I’m in the process of setting up backups for my home server, and I feel like I’m swimming upstream. It makes me think I’m just taking the wrong approach.
I’m on a shoestring budget at the moment, so I won’t really be able to implement a 3-2-1 strategy just yet. I figure the most bang for my buck right now is to set up off-site backups to a cloud provider. I first decided to do a full-system backup in the hopes I could just restore it and immediately be up and running again. I’ve seen a lot of comments saying this is the wrong approach, although I haven’t seen anyone outline exactly why.
I then decided I would instead cherry-pick my backup locations instead. Then I started reading about backing up databases, and it seems you can’t just back up the data directory (or file in the case of SQLite) and call it good. You need to dump them first and backup the dumps.

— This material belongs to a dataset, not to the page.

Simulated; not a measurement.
{"formula": "Ir3PdGe4", "space_group": "Pm", "property": "plasma frequency and Fermi velocity", "method": {"name": "r²SCAN", "program": "The DFT code and BoltzTraP2 26.3.1", "known_error": "In our tests on 28 metals, its plasma frequencies missed the measured ones by 13% in the median and were mostly too high, most of all in the magnets Fe and FeSn, at 1.7 and 2.6 times the measured."}, "notes": ["BoltzTraP2 interpolated the bands from 448 irreducible k-points. The sums over the Fermi surface are at 300 K, without spin–orbit coupling. The plasma frequency is Drude's, unscreened. All electrons are taken to have one mean free path λ, which isn't calculated. Correlations that make electrons heavier are left out."], "values": {"plasma_frequency_eV": 3.84, "rms_fermi_velocity_1e5_m_per_s": 5.64, "resistivity_times_mean_free_path_1e-16_ohm_m2": 20.4, "lowest_plasma_frequency_eV": 2.1, "highest_plasma_frequency_eV": 5.52, "resistivity_times_mean_free_path_along_best_axis_1e-16_ohm_m2": 10.7, "resistivity_times_mean_free_path_along_worst_axis_1e-16_ohm_m2": 52.1}, "structure": {"cell": {"a": 5.591, "b": 3.573, "c": 6.292, "beta": 90.39}, "sites": [["Ir", "1a", 0, 0, 0], ["Ir", "1a", 0.5, 0, 0.0843], ["Ir", "1b", 0.0016, 0.5, 0.5932], ["Pd", "1b", 0.503, 0.5, 0.494], ["Ge", "1a", 0.3005, 0, 0.7183], ["Ge", "1a", 0.8204, 0, 0.3682], ["Ge", "1b", 0.1862, 0.5, 0.2164], ["Ge", "1b", 0.6985, 0.5, 0.8776]], "relaxed_in": "r²SCAN", "starting_structure": "a calculated one from the Open Quantum Materials Database"}, "ground_state": {"method": "r²SCAN", "program": "dft", "energy_above_hull_meV_per_atom": 0, "magnetic_order": "none"}, "notes_on_the_results": {"notes": ["The plasma frequency is 5.52 eV along b, 3.04 at 2° from the normal to the ab plane and 2.10 at 2° from a, with a root mean square of 3.84. On their own k-mesh, these sums have 0.28 states per eV and atom at the Fermi level.", "The resistivity times λ is 10.7 × 10⁻¹⁶ Ω m² along b, 28.6 at 3° from the normal to the ab plane and 52.1 at 3° from a, with a harmonic mean of 20.4."]}, "run_times": {"this_property": ["r²SCAN single point with band energies, 3 runs (8 atoms, 336 k-points): from 14 s (bands at 168 k-points) to 19 s (bands at 448 k-points) on 16 vCPUs (AMD EPYC), summing to 51 s.", "BoltzTraP2, band interpolation and Boltzmann transport, 2 runs (8 atoms, 4 bands): 7 s (168 irreducible k-points) and 7 s (448 irreducible k-points) on 4 vCPUs (AMD EPYC).", "Together these used 15 vCPU-minutes."]}}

So, now I’m configuring a docker-db-backup container to back each one of them up, finding database containers and SQLite databases and configuring a backup job for each one. Then, I hope to drop all of those dumps into a single location and back that up to the cloud. This means that, if I need to rebuild, I’ll have to restore the containers’ volumes, restore the backups, bring up new containers, and then restore each container’s backup into the new database. It’s pretty far from my initial hope of being able to restore all the files and start using the newly restored system.
Am I going down the wrong path here, or is this just the best way to do it?
You are looking for a disaster recovery plan. I believe you are going down the right path, but it’s something that will take time.
I backup important files to my local NAS or directly store them on the local NAS.
This NAS then backs up to an off site cloud backup provider BackBlaze B2 storage.
Finally, I have a virtual machine that has all the same directories mounted and backs up to a different cloud provider.
It’s not quite 3-2-1… but it works.
I only backup important files. I do not do full system backups for my windows clients. I do technically backup full Linux vms from within Proxmox to my NAS…but that’s because I’m lazy and didn’t write a backup script to back up specific files and such. The idea of being able to pull a full system image quickly from a cloud provider will bite you in the ass.
In theory, when backing up containers, you want to backup the configurations, data, and the databases… but you shouldn’t worry about backing up the container image. That can usually be pulled when necessary. I don’t store any of my docker container data in volumes… I use the folder mapping from host to directory in docker container… so I can just backup directories on the host instead of trying to figure out the best way to backup a randomly named docker volume. This way I know what I’m backing up for sure.
Any questions, just ask!
In regards to full system backups, there’s no real need to back up the OS itself. Canonical will give you a clean Ubuntu install if you ask then nice enough, after all. Personally, the risk of having to spend an afternoon reconfiguring my system isn’t that big a deal compared to the storage and time needed to back up an entire image.
I know systems generate a lot of “cruft” in terms of instslled programs and tweaked configurations over time which can be hard to keep track of and remember. But imo that should be avoided at all costs because it leads to compatibility and security issues.
For backing up databases, there’s scripts like automysqlbackup and pg_dump which will export a database to an sql file which can be easily backed up without worrying about copying a broken file.
I actually recently set up borgmatic earlier today and I’d recommend it except for the fact that you seem to be using Docker, and I’m not sure how best to backup containers.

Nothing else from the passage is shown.